Industrial carbon pricing has three times the impact on emissions as consumer carbon tax: report
As the federal government faces increasing political pressure to halt a planned increase to its consumer carbon tax, a new report shows industrial carbon pricing has three times the impact on greenhouse gas emissions as the consumer tax.
The independent analysis from the Canadian Climate Institute, released Thursday, shows that the current suite of federal government climate policies is set to significantly reduce Canada's emissions.
The report found that carbon pricing — both the consumer and industrial versions — is projected to reduce emissions by as much as 50 per cent by 2030.
Much of the debate over carbon pricing centres on what many call the carbon tax, the consumer version of the national price on carbon.

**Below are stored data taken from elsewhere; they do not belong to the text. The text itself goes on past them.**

Relaxed structures: InGa4AsSb4

One point defect at a time was put into InGa4AsSb4: Ga vacancy (site 1 of 4); Ga vacancy (site 2 of 4); As-on-Sb antisite (site 3 of 4). The perfect cell has 30 atoms. Its lattice was held, and the atoms relaxed.

A neutral Ga vacancy (site 1 of 4) in InGa4AsSb4 (Cm), 30-atom cell, relaxed in r2SCAN:
29
Lattice="7.1649 -6.5001 -0.0083 -7.1649 -6.5001 0.0083 5.2216 0 -9.2454" pbc="T T T"
Ga 5.213 -12.941 -9.196
Ga 5.213 -4.393 -9.196
Sb 5.627 -10.624 -7.94
Sb 5.627 -6.71 -7.94
Sb 5.807 -2.167 -7.827
In 1.467 -8.667 -7.55
In 8.389 -6.481 -7.453
In 1.224 -4.353 -7.445
Sb 2.025 -10.807 -5.793
Sb 2.025 -6.527 -5.793
Sb 2.025 -2.167 -5.84
Ga 4.671 -10.845 -5.443
Ga 4.671 -6.488 -5.443
Ga 4.672 -2.167 -5.39
As 5.209 -8.667 -4.185
As -1.906 -6.499 -4.173
As 5.259 -4.335 -4.181
Ga 0.516 -10.78 -3.592
Ga 0.516 -6.554 -3.592
Ga 0.496 -2.167 -3.641
Sb -5.858 -6.509 -2.279
Sb 1.307 -4.325 -2.288
Sb 1.125 -8.667 -2.096
Ga 3.85 -8.667 -2.061
Ga -3.163 -6.554 -2.016
Ga 4.002 -4.28 -2.024
Sb -2.157 -8.667 -0.667
Sb 4.588 -6.507 -0.665
Sb -2.577 -4.327 -0.657

A neutral Ga vacancy (site 1 of 4) in InGa4AsSb4 (Cm), 30-atom cell, relaxed in PBEsol:
29
Lattice="7.1392 -6.4793 -0.0097 -7.1392 -6.4793 0.0097 5.2047 0 -9.2082" pbc="T T T"
Ga 5.193 -12.883 -9.159
Ga 5.193 -4.395 -9.159
Sb 5.594 -10.516 -7.959
Sb 5.594 -6.762 -7.959
Sb 5.781 -2.16 -7.803
In 1.454 -8.639 -7.542
In 8.339 -6.454 -7.424
In 1.2 -4.344 -7.415
Sb 2.012 -10.77 -5.77
Sb 2.012 -6.508 -5.77
Sb 2.029 -2.16 -5.823
Ga 4.656 -10.813 -5.445
Ga 4.656 -6.465 -5.445
Ga 4.662 -2.16 -5.352
As 5.185 -8.639 -4.185
As -1.889 -6.473 -4.15
As 5.251 -4.325 -4.16
Ga 0.528 -10.721 -3.553
Ga 0.528 -6.557 -3.553
Ga 0.482 -2.16 -3.63
Sb -5.833 -6.488 -2.276
Sb 1.306 -4.311 -2.286
Ga 3.823 -8.639 -2.067
Sb 1.122 -8.639 -1.996
Ga -3.152 -6.562 -1.989
Ga 3.987 -4.237 -1.999
Sb 4.571 -6.487 -0.665
Sb -2.568 -4.312 -0.655
Sb -2.079 -8.639 -0.633

A neutral Ga vacancy (site 2 of 4) in InGa4AsSb4 (Cm), 30-atom cell, spin-polarized, relaxed in r2SCAN:
29
Lattice="7.1649 -6.5001 -0.0083 -7.1649 -6.5001 0.0083 5.2216 0 -9.2454" pbc="T T T"
Ga 5.199 -4.333 -9.243
Sb 5.663 -10.834 -7.811
Sb 5.755 -6.514 -7.84
Sb 5.755 -2.153 -7.84
In 1.303 -4.333 -7.47
In 1.366 -8.821 -7.319
In 8.531 -6.346 -7.327
Sb 2.03 -6.51 -5.834
Sb 2.03 -2.157 -5.834
Ga 4.649 -6.414 -5.353
Ga 4.649 -2.253 -5.353
Sb 1.855 -10.834 -5.258
Ga 4.541 -10.834 -5.324
As 5.263 -8.631 -4.197
As -1.902 -6.536 -4.189
As 5.454 -4.333 -4.178
Ga 0.528 -6.552 -3.638
Ga 0.528 -2.115 -3.638
Sb 1.309 -12.834 -2.492
Sb 1.309 -8.833 -2.492
Sb 1.305 -4.333 -2.328
Ga 4.005 -4.333 -2.183
Ga 3.94 -8.626 -2.075
Ga -3.225 -6.541 -2.067
Sb 4.583 -6.451 -0.651
Sb -2.575 -4.333 -0.714
Sb -2.582 -8.716 -0.643
Ga 0.015 -8.699 -0.1
Ga 7.179 -6.468 -0.108

A neutral Ga vacancy (site 2 of 4) in InGa4AsSb4 (Cm), 30-atom cell, spin-polarized, relaxed in PBEsol:
29
Lattice="7.1392 -6.4793 -0.0097 -7.1392 -6.4793 0.0097 5.2047 0 -9.2082" pbc="T T T"
Ga 5.192 -4.32 -9.206
Sb 5.632 -10.799 -7.779
Sb 5.744 -6.501 -7.81
Sb 5.744 -2.138 -7.81
In 1.292 -4.32 -7.439
In 1.374 -8.808 -7.284
In 8.513 -6.31 -7.294
Sb 2.035 -6.49 -5.802
Sb 2.035 -2.149 -5.802
Ga 4.494 -10.799 -5.298
Ga 4.652 -6.386 -5.32
Ga 4.652 -2.253 -5.32
Sb 1.797 -10.799 -5.188
As 5.241 -8.607 -4.183
As -1.898 -6.511 -4.174
As 5.515 -4.32 -4.157
Ga 0.526 -6.546 -3.608
Ga 0.526 -2.093 -3.608
Sb 1.279 -12.732 -2.514
Sb 1.279 -8.865 -2.514
Sb 1.316 -4.32 -2.332
Ga 4.011 -4.32 -2.187
Ga 3.898 -8.598 -2.071
Ga -3.241 -6.52 -2.062
Sb 4.563 -6.434 -0.653
Sb -2.563 -4.32 -0.715
Sb -2.577 -8.684 -0.643
Ga 0.017 -8.67 -0.111
Ga 7.156 -6.448 -0.121

A neutral As-on-Sb antisite (site 3 of 4) in InGa4AsSb4 (Cm), 30-atom cell, relaxed in r2SCAN:
30
Lattice="7.1649 -6.5001 -0.0083 -7.1649 -6.5001 0.0083 5.2216 0 -9.2454" pbc="T T T"
Ga 5.212 -8.666 -9.24
Ga 12.377 -6.501 -9.248
Sb 5.783 -10.834 -7.823
Sb 5.706 -6.485 -7.812
Sb 5.706 -2.181 -7.812
In 1.428 -4.333 -7.552
In 1.334 -8.691 -7.432
In 8.499 -6.476 -7.44
Sb 2.01 -6.489 -5.858
Sb 2.01 -2.178 -5.858
Sb 2.042 -10.834 -5.805
Ga 4.675 -10.834 -5.385
Ga 4.617 -6.519 -5.372
Ga 4.617 -2.148 -5.372
As 5.257 -8.683 -4.152
As 5.229 -4.333 -4.189
As -1.908 -6.484 -4.144
Ga 0.501 -10.834 -3.629
Ga 0.534 -6.495 -3.645
Ga 0.534 -2.172 -3.645
Sb 1.317 -8.678 -2.3
Sb -5.848 -6.489 -2.292
Sb 1.264 -4.333 -2.285
Ga 3.952 -4.333 -2.056
Ga 4.003 -8.771 -1.996
Ga -3.162 -6.396 -1.988
Sb -2.564 -8.643 -0.666
Sb 4.601 -6.524 -0.674
As -2.556 -4.333 -0.682
Ga -0.151 -4.333 -0.017

A neutral As-on-Sb antisite (site 3 of 4) in InGa4AsSb4 (Cm), 30-atom cell, relaxed in PBEsol:
30
Lattice="7.1392 -6.4793 -0.0097 -7.1392 -6.4793 0.0097 5.2047 0 -9.2082" pbc="T T T"
Ga 5.199 -8.639 -9.204
Ga 12.338 -6.479 -9.214
Sb 5.767 -10.799 -7.787
Sb 5.687 -6.464 -7.777
Sb 5.687 -2.175 -7.777
In 1.425 -4.32 -7.528
In 1.329 -8.664 -7.409
In 8.468 -6.454 -7.419
Sb 2.037 -10.799 -5.776
Sb 2.005 -6.468 -5.832
Sb 2.005 -2.171 -5.832
Ga 4.664 -10.799 -5.359
Ga 4.606 -6.5 -5.344
Ga 4.606 -2.139 -5.344
As 5.206 -4.32 -4.175
As 5.236 -8.654 -4.135
As -1.903 -6.464 -4.126
Ga 0.491 -10.799 -3.617
Ga 0.527 -6.475 -3.633
Ga 0.527 -2.164 -3.633
Sb 1.315 -8.65 -2.292
Sb -5.824 -6.468 -2.283
Sb 1.262 -4.32 -2.275
Ga 3.985 -8.744 -1.989
Ga -3.154 -6.374 -1.979
Ga 3.934 -4.32 -2.05
Sb -2.553 -8.615 -0.664
Sb 4.586 -6.503 -0.674
As -2.546 -4.32 -0.676
Ga -0.148 -4.32 -0.017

The report shows the pricing policy for large emitters accounts for most of the projected emissions cuts.
The institute's report says industrial carbon pricing is projected to contribute «between 23 and 39 per cent (or 53 to 90 megatonnes) of avoided emissions from all policies implemented to date.»

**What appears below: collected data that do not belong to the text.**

Relaxed point defects in ZnAs2O4 (P21/c)

Each is one defect in a periodic cell, named by the atoms that it adds and removes. Nearby atoms may have rearranged, and its site needn't be the most stable one. Unless it was free, the lattice is the bulk crystal's, which may come from another functional.

One interstitial H atom (As32HO64Zn16, charge -1), loosely relaxed in r2SCAN+rVV10:
113
Lattice="0 -9.9785 0 9.0625 -4.9892 -0.0198 -0.2871 0 17.4671" pbc="T T T"
O 1.734 -1.977 1.342
O 8.422 -8.026 1.361
O 6.179 -6.805 1.383
O 6.366 -11.837 1.49
O 3.922 -8.078 1.471
O 1.744 -6.772 1.464
As 4.436 -6.344 1.547
As 0.05 -1.372 1.516
As 6.897 -13.607 1.634
As 4.646 -11.346 1.575
As 2.142 -8.523 1.583
As 6.714 -8.527 1.558
As 0.026 -6.118 1.6
As 2.37 -3.691 1.57
O 4.115 -3.07 1.573
O 8.6 -13.212 1.673
H 0.734 -4.709 1.833
O 4.47 -11.108 3.338
O 2.145 -8.671 3.349
O 6.703 -8.621 3.329
O 4.383 -6.199 3.32
O 9.003 -6.234 3.271
O 8.903 -11.133 3.37
O 2.289 -3.714 3.354
O 6.675 -3.731 3.406
Zn 7.86 -12.454 4.314
Zn 1.018 -9.944 4.291
Zn 5.621 -9.903 4.328
Zn 7.894 -7.437 4.349
Zn 5.527 -4.979 4.317
Zn 1.069 -4.932 4.282
Zn 3.398 -2.431 4.328
Zn 3.313 -7.47 4.365
O 2.199 -11.176 5.32
O 6.72 -6.207 5.344
O 6.733 -11.176 5.356
O -0.054 -8.692 5.394
O 4.48 -8.672 5.398
O 2.197 -6.186 5.357
O -0.029 -3.677 5.394
O 4.475 -3.687 5.412
As 8.909 -13.856 7.122
As 2.12 -11.096 7.074
As 6.66 -11.078 7.104
As 8.913 -8.851 7.127
As 2.112 -6.104 7.109
As 6.65 -6.103 7.099
O 4.918 -10.591 7.219
As 4.37 -8.859 7.152
O 0.377 -5.601 7.219
O 4.914 -5.611 7.218
As 4.372 -3.873 7.159
O 0.383 -0.63 7.202
O 2.636 -9.361 7.282
O 7.174 -9.336 7.272
O 2.638 -4.373 7.313
O 7.174 -4.37 7.282
O 1.613 -10.626 10.204
O 6.146 -10.619 10.192
O 1.612 -5.634 10.211
O 6.147 -5.626 10.191
O 8.405 -14.359 10.262
As 4.407 -11.105 10.307
O 3.868 -9.37 10.274
O 8.403 -9.369 10.262
As 2.125 -8.887 10.347
As 6.662 -8.882 10.342
As -0.128 -6.119 10.314
As 4.406 -6.113 10.296
O 3.87 -4.377 10.274
As 2.128 -3.896 10.35
As 6.665 -3.889 10.338
As -0.128 -1.13 10.311
O 8.808 -6.314 12.048
O 4.291 -11.296 12.065
O 8.805 -11.302 12.051
O 2.042 -8.776 12.107
O 6.58 -8.774 12.102
O 4.283 -6.31 12.052
O 2.055 -3.78 12.111
O 6.584 -3.777 12.099
Zn 5.438 -12.51 13.094
Zn 3.195 -10.025 13.121
Zn 7.728 -10.025 13.117
Zn 0.884 -7.534 13.094
Zn 5.415 -7.535 13.078
Zn 3.216 -5.027 13.12
Zn 7.73 -5.034 13.113
Zn 0.887 -2.545 13.092
O 6.585 -11.264 14.102
O -0.178 -8.823 14.149
O 4.349 -8.818 14.131
O 2.062 -6.28 14.073
O 6.569 -6.276 14.073
O -0.173 -3.834 14.145
O 4.367 -3.819 14.137
O 2.047 -1.293 14.089
As 1.969 -6.384 15.836
As 6.489 -6.391 15.837
As 8.769 -13.588 15.893
O 4.765 -11.87 15.931
As 6.508 -11.379 15.871
As 4.215 -8.611 15.892
As 8.75 -8.612 15.886
O 7.005 -8.133 15.947
O 0.227 -6.862 15.872
O 4.746 -6.876 15.893
As 4.23 -3.623 15.902
O 0.218 -1.888 15.902
As 1.964 -1.407 15.855
O 7.029 -13.115 15.99
O 2.476 -8.126 15.971
O 2.489 -3.141 15.973

One interstitial H atom (As32HO64Zn16, atomic moments summing to 0.6 μB), loosely relaxed in r2SCAN+rVV10:
113
Lattice="0 -9.9785 0 9.0625 -4.9892 -0.0198 -0.2871 0 17.4671" pbc="T T T"
O 6.239 -6.829 1.436
O 6.245 -11.827 1.461
O 3.965 -8.062 1.502
O 8.501 -8.078 1.51
O 1.69 -6.824 1.5
O 3.963 -3.062 1.485
O 1.697 -1.819 1.464
As 9.001 -11.379 1.607
As 4.515 -11.313 1.561
As 2.228 -8.556 1.617
As 6.76 -8.565 1.6
As 4.505 -6.332 1.572
As 9.016 -6.337 1.552
As 2.228 -3.557 1.607
As 6.723 -13.567 1.725
O 8.47 -13.103 1.851
O 4.382 -11.123 3.316
O 8.906 -11.056 3.345
O 4.384 -6.172 3.332
O 8.886 -6.135 3.308
O 2.163 -8.674 3.378
O 6.677 -8.656 3.36
O 2.178 -3.661 3.367
O 6.536 -13.6 3.47
Zn 0.988 -9.909 4.328
Zn 5.536 -9.909 4.332
Zn 7.84 -12.392 4.372
Zn 3.297 -7.429 4.396
Zn 7.829 -7.419 4.381
Zn 1.026 -4.889 4.362
Zn 5.465 -4.949 4.402
Zn 3.322 -2.412 4.389
O 2.149 -11.146 5.34
O 6.692 -11.138 5.352
O 4.45 -8.652 5.4
O -0.084 -8.639 5.396
O 6.672 -6.181 5.362
O 2.174 -6.148 5.367
O 4.4 -3.653 5.444
O -0.07 -3.63 5.423
As 8.873 -13.816 7.134
As 2.084 -11.059 7.099
As 6.625 -11.052 7.111
As 2.078 -6.082 7.13
As 6.617 -6.068 7.122
O 4.884 -10.571 7.211
As 4.345 -8.836 7.159
As 8.876 -8.829 7.159
O 0.341 -5.581 7.209
O 4.877 -5.578 7.214
As 4.324 -3.844 7.201
O 0.348 -0.585 7.202
O 2.608 -9.329 7.277
O 7.138 -9.314 7.281
O 2.594 -4.353 7.341
O 7.138 -4.33 7.266
O 6.18 -5.631 10.114
O 8.439 -14.376 10.227
O 6.195 -10.651 10.159
O 1.653 -10.647 10.204
O 3.928 -9.43 10.164
O 1.645 -5.638 10.203
O 3.901 -4.399 10.249
As -0.093 -1.154 10.231
As 4.464 -11.156 10.278
O 8.431 -9.375 10.252
As 2.198 -8.911 10.293
As -0.096 -6.123 10.3
As 4.45 -6.134 10.28
As 2.165 -3.902 10.347
As 6.701 -3.896 10.278
As 6.687 -8.908 10.354
O 8.786 -6.427 11.948
O 4.345 -11.306 12.049
O 8.844 -11.313 12.035
O 2.221 -8.742 12.042
O 4.381 -6.306 12.039
O 6.586 -3.799 12.037
O 6.587 -8.853 12.114
O 2.116 -3.781 12.113
Zn 0.964 -7.545 13.005
Zn 7.696 -5.1 12.983
Zn 0.915 -2.556 13.047
Zn 5.49 -12.529 13.062
Zn 7.78 -10.059 13.126
Zn 3.288 -10.03 13.09
Zn 5.454 -7.576 13.071
Zn 3.294 -5.036 13.089
O 0.053 -9.062 13.832
H 0.749 -9.756 13.94
O 2.138 -6.306 14.008
O 6.69 -11.364 14.102
O 1.944 -11.136 14.067
O 6.61 -6.314 14.05
O -0.158 -3.808 14.138
O 4.431 -3.832 14.125
O 4.409 -8.847 14.16
O 0.252 -6.907 15.693
As 1.98 -6.395 15.757
As 6.53 -6.373 15.809
As 1.966 -1.38 15.848
O 4.804 -11.859 15.898
As 6.556 -11.388 15.864
As 4.259 -8.598 15.911
As 8.772 -8.614 15.877
O 4.783 -6.861 15.9
As 4.252 -3.606 15.872
O 2.509 -3.106 15.88
O 2.512 -8.126 15.981
O 7.043 -8.114 15.998
O 0.244 -1.886 15.967
O 7.063 -13.114 16.138
As -0.247 -8.53 16.377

The report says the consumer carbon price accounts for between 8 and 9 per cent (or 19 to 22 megatonnes) of projected emissions reductions.
In other words, the industrial carbon price is driving three times the emissions reductions attributed to the consumer carbon price, said Dale Beugin, executive vice-president of the Canadian Climate Institute.
«Unambiguously, the policies that are in place are working and have been working, and industrial carbon pricing is leading the way,» Beugin told CBC. «It is by far the biggest contributor to emissions reductions.»
But Beugin cautions against seeing the institute's analysis as a licence to drop the consumer carbon price and maintain carbon pricing for big polluters.